Alobar’s Charcuterie comes as either a small or large plate – order the large, you won’t regret it. This appetizer revs the salivary glands with a veritable butcher’s list of choice cuts including spicy and sweet salamis, Virginia prosciutto, guanciale, duck rilette and foie gras with white truffle mousse. A word of caution: the guanciale, a cut from the pig’s cheeks or jowls, will make your knees weak.
Post-cheese plate, check out Alobar’s small plates. Of course “small” is a relative term here, as these dishes are huge in flavor and ingredients. In this section, the wise eater will grab the wild mushroom toast. This dish might become your favorite food – not your favorite item on the menu, but your favorite food, period. The toast is stacked and mingles perfectly with smoked ricotta, roasted garlic, red wine onions and topped with, of all things, a duck egg.

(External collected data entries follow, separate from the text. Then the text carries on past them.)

* P6/mmm YbSi2(11-20) on I4/mmm ZrAl3(001): ML-r2SCAN+rVV10 (remark: this method failed a lab check) work of separation per unit area 2.22 J/m^2
* orthorhombic SrZrO3(010)/MgGeAs2(100) interface: ML-r2SCAN+rVV10 (remark: this method failed a lab check) work of separation per unit area 1.19 J/m^2
* I41/amd Sn(101) on Cm InGa3N4(010) [wurtzite (11-20)]: ML-r2SCAN+rVV10 (remark: this method failed a lab check) work of separation per unit area 1.33 J/m^2
* P42/mnm TaO2(110) on Fm-3m HfN(100): ML-r2SCAN+rVV10 (remark: this method failed a lab check) work of separation per unit area 2.04 J/m^2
Properties predicted by machine learning for real and hypothetical materials

Compound & Theory & Remark & Work of separation (WoS) [J/m^2] \\
\hline
film of hafnium tritelluride (10-1) on indium nitride (11-20) & ML-r2SCAN+rVV10 & this method failed a lab check & 0.92 \\
film of Mo5Ge3 (100) on rhombohedral alumina (11-23) & ML-r2SCAN+rVV10 & this method failed a lab check & 1.69 \\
Estimates, from a fitted model

# ML-estimated band gap [eV]; ML-estimated thermal conductivity [W/(cm K)]
Ag6PClSe5, 1.59 0.00226
Li2EuGeO4 (P3121, #152), 2.78 0.0334
Cu0.78In0.45Ga0.55Se2, 1.31 0.0297
P63/mmc Li3Sb0.8As0.2, 1.44 0.0283
CsN3S2O12, 3.97 0.0156
GdMg3P3, 1.37 0.0369
Ba2HgTe5, 0.95 0.00475
Ga3Si0.97Al0.03Ag3Se8, 2.21 0.00479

Estimates, from a fitted model

Columns: ML-estimated thermal conductivity k [W m⁻¹ K⁻¹]; ML-estimated volume per atom [Å³]; ML-estimated polycrystalline shear modulus [GPa]
S3Si: 4.0 24 9.0
Ca0.62Cu0.38F2: 3.3 12.9 38.2
AsMnSe3: 3.4 24 17.8
SnTb4Te4: 1.2 32 27.2
Bi2YbZn2: 1.9 27 19.4
B5Dy3O12: 7.3 9.9 102
NaYSe2: 3.1 25 26.3
RhSbTi: 14 18.6 58
Mg2Ge0.42Si0.58: 4.0 21 47.4
BiN: 9 17.9 50
PbSn0.1Ti0.9Fe0.009O3: 2.0 12.9 46.3
LaO7Si2Y: 2.4 13.0 52
KCdSb: 1.6 32 14.0
Al0.2AsIn0.8: 6.8 27 30.9
Sn0.94In0.06O2: 48 11.9 96
Br6GeRb4: 0.42 37 6.3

Properties predicted by machine learning for possibly hypothetical materials

With an ML model of a calculation of effective masses (r²SCAN on HSE06's structure, without spin-orbit coupling), we obtain for Mo₃ThK₂O₁₂ [C2/c] an avg. m_h* of 9.3 m_0. With ML-r²SCAN+rVV10, we obtain for InLi₂RbAs₂ [C2/c] a hole effective mass m_h* of 0.59 m_0. With ML-r²SCAN+U, we obtain for NiGaF5 [I-42d] a hole effective mass m_h* of 15.9 m_0. With ML-r2SCAN meta-GGA, we obtain for Pu₃NaRb₄O₁₂ [Im-3m] a hole effective mass m_h* of 4.0 m_0.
Within ML-r²SCAN, Sm6Se3N2O3 (P21) is found to have an elastic shear modulus of 41.1 GPa. trigonal TaDyN<sub>2</sub>Se (P3m1, No. 156) was studied in ML-r²SCAN, where its elastic shear modulus equals 80 GPa.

Predictions of a model fitted to DFT for real and hypothetical materials

With ML-r2SCAN+rVV10, we obtain for amorphous Sr₀.₃₆Ba₀.₃₆Ca₀.₁₅Si₀.₁₃O₁.₁₃ (remark: a learned potential made the glass) a Young's modulus of 48.6 GPa.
Estimates, from a fitted model

For each compound: ML-estimated band gap [eV]; ML-estimated mean atomic volume [Å³]; ML-estimated rigidity [GPa]; ML-estimated modulus of compression [GPa]; ML-estimated Vickers hardness [GPa]
Ba$_{0.85}$In$_{0.15}$ZnBe$_{2}$B$_{2}$O$_{6}$F$_{2}$ is 5.83 10.66 47 93 6.5
BeAl$_{2}$S$_{4}$ is 4.25 16.74 52 94 4.82
MgZnGeSe4 is 2.27 24.7 21 40.7 3.10
K$_{2}$Zn(SeO$_{3}$)$_{2}$ is 5.06 15.70 20 38.2 2.08
K$_{0.5}$Cs$_{1.5}$TiCu$_{2}$S$_{4}$ is 2.16 24.0 20 33.8 2.67
CuFe$_{0.9}$Sr$_{0.1}$O$_{2}$ is 1.31 11.56 45 142 5.6
NaPb$_{2}$Br$_{5}$ is 3.44 30.1 8 18.0 0.338
TbYNi$_{4}$P$_{6}$O$_{22}$ is 4.73 11.46 61 108 8.4
Sc0.4Lu0.6F3 is 9.16 16.58 40 69 3.22
MnFe1.8Ca0.2O4 is 1.64 10.96 59 157 7.9
K$_{10}$Tl$_{3}$Ga$_{2}$Fe$_{3}$Se$_{14}$ is 1.43 30.0 10 21.9 1.33
Lu2Se3 is 2.41 27.0 29 55 2.87
Ta$_{2}$Cu$_{6}$O$_{9}$ is 1.86 11.85 34 115 4.99
Mn$_{2}$Gd$_{2}$O$_{7}$ is 1.97 11.33 100 203 13.1
Tl$_{5.94}$Rb$_{0.06}$SI$_{4}$ is 1.99 36.9 6.4 15.5 0.298
SnS$_{0.35}$Se$_{0.65}$ is 0.93 25.9 21 35.0 0.64
Gd$_{0.98}$Eu$_{0.01}$Tb$_{0.01}$B$_{0.05}$Al$_{0.95}$O$_{3}$ is 7.02 10.48 120 200 11.9
Al$_{0.27}$Ga$_{0.73}$As is 1.76 22.6 45 75 6.4
SiSbSe$_{3}$ is 1.18 26.5 15 33.3 1.44
Sn$_{2}$Sb$_{2}$Te$_{2}$Se$_{3}$ (R$\bar{3}$m, rhombohedral) is 0.61 29.0 19 40.3 0.76
Na9Tm3Ta6Mo2O28 is 2.90 12.47 58 117 7.1
Tm1.6In0.4S3 is 2.33 23.0 31 77 3.62
CsTaCu$_{2}$Se$_{4}$ is 2.21 27.7 12 22.7 1.88
Nd4IrSe6S2 is 1.04 23.9 34 77 3.00
HfB$_{2}$O$_{3}$F$_{2}$ is 5.75 10.81 54 81 8.7
CaFe4Cu3O12 is 0.22 9.62 90 199 10.4
CsIn$_{2}$Te$_{3}$Br (Fm$\bar{3}$m, cubic) is 1.86 39.3 8 13.6 1.06
Fe$_{2.67}$Sc$_{0.33}$O$_{4}$ is 1.59 10.51 63 181 8.2
P$_{0.15}$Zr$_{1.71}$AgS$_{4}$ is 1.75 21.3 22 76 3.15
RbLiCdSe$_{2}$ is 2.34 26.8 16 29.0 1.19
BaV$_{2}$Sb$_{2}$O$_{11}$ (R$\bar{3}$m, rhombohedral) is 2.39 14.73 35 58 5.3
Ge$_{0.8}$Ca$_{0.2}$S is 1.67 21.8 24 40.8 1.82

Estimates, from a fitted model

Each compound, then its ML-estimated elastic stiffness constant C12 [gigapascals]
MgP is 40.8
Cs2Cr2PbO8 is 21.2
Ta0.49W0.51 is 189
Nb0.81Mo0.19 (Im-3m) is 139
HoSnAu3 is 92
CeHf10Si2Ge8 is 77
PrZnHg is 42.8
LuLi is 27.8
Zn2C (Fm-3m, #225) is 50.0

compound	space group	case	theory	remark	defect formation energy with E$_{F}$ halfway between the VBM and CBM [eV]
SnTi$_{6}$Ca$_{7}$O$_{20}$	I-4	missing O atom, Δμ at the growth limit of lowest defect ΔH$_{f}$	ML-r²SCAN with HSE06 band edges	further charges may be stable	1.0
Predictions of a model fitted to DFT for known or invented materials (not calculations)

ML-r2SCAN meta-GGA run on face-centered cubic Pd, dilute limit of Fe doping finished: solution energy E_sol (elemental solute reference) = -0.81 eV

Surrogate-model predictions for known or invented materials:

When the (311) surface of Mo2Ni3P [Fd-3m] is calculated with ML-r2SCAN+rVV10, the γ_surf is 2.82 J/m^2.

We ran ML-r²SCAN on the (012) surface of monoclinic Ti₂CoTe [P2₁/m, No. 11] and found that its γ_surf is 0.91 J/m^2.

We ran ML-r²SCAN on the (10-12) surface of K3Ti8O8N4 [P-3m1] and found that its γ_surf is 0.86 J/m^2.

When the (010) surface of monoclinic CaMoO₄ [P2/c, No. 13] is calculated with ML-r²SCAN, the γ_surf is 0.43 J/m^2.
ML-r2SCAN+rVV10 with HSE06 band edges gives Pm-3n Mo3Ge(100) on R-3m BaNiF6(11-20) (remark: this method failed a lab check) an n-type SBH of 0.5 eV. ML-r²SCAN gives ScGa on Ga2AsP(001) an interface energy of -0.4 J/m². ML-r²SCAN predicts that CdMgGe10Se4S [P1] has an electronic part of the relative permittivity (ε_el) of 12. ML-HSE06 with spin–orbit coupling predicts that InGaAs (37.5% In)/In0.5Al0.25Ga0.25As0.9375Sb0.0625 on a (110) GaAs substrate (remark: this method failed a lab check) has a conduction-band edge of In0.5Al0.25Ga0.25As0.9375Sb0.0625 above that of In0.375Ga0.625As of 0.1 eV.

From now on, I propose we top EVERYTHING with a duck egg, as it adds a certain richness and buttery texture to this dish. Oh, and the toast is swimming in a bacon gastrique – it’s like a breakfast Einstein would have come up with.
Other small plates include pumpkin risotto, little neck clams and roasted bone marrow with snail butter – order it and find out.
Before the entrees come out, let’s examine the “Snacks & Sides” section of the menu. When you see the words Amish Pig Tails, you might think bite-sized morsels of chewy pig parts. Wrong. These tails are big, fatty and meaty – slathered in barbecue sauce, they taste like the greatest pork ribs anyway, anytime.
As for those entrees, Alobar’s menu features so many enticing options that choosing one might give you brain freeze. Don’t fret, order the roasted pig and reassure yourself that there will be many more visits. The roasted pig is a delicious cross section of dark and white meat, with a cap of fat and crisp skin. This succulent beauty rests atop cheddar risotto and is accompanied by Kentucky fried apples.
Other dishes to come back for include braised short ribs, braised octopus and oxtail, mac and cheese carbonara, smoked salmon filet, organic roasted chicken and a burger taken to a whole other level.
Alobar’s cocktails should be a constant throughout the meal, as they have something for lightweights to heavyweights and everyone in between. They also have an impressive wine list and a collection of beers that do not cater to the likes of Anheuser-Busch.
The restaurant is also open for lunch and brunch, featuring tweaked versions of dinner options, along with a few exclusive items. I already have plans for a weekend brunch visit.
Alobar is a top shelf restaurant with unforgettable food, wonderful décor and a staff of pleasant and knowledgeable professionals. Listen to this reviewer, follow your stomach and get yourself to Alobar for a meal among friends.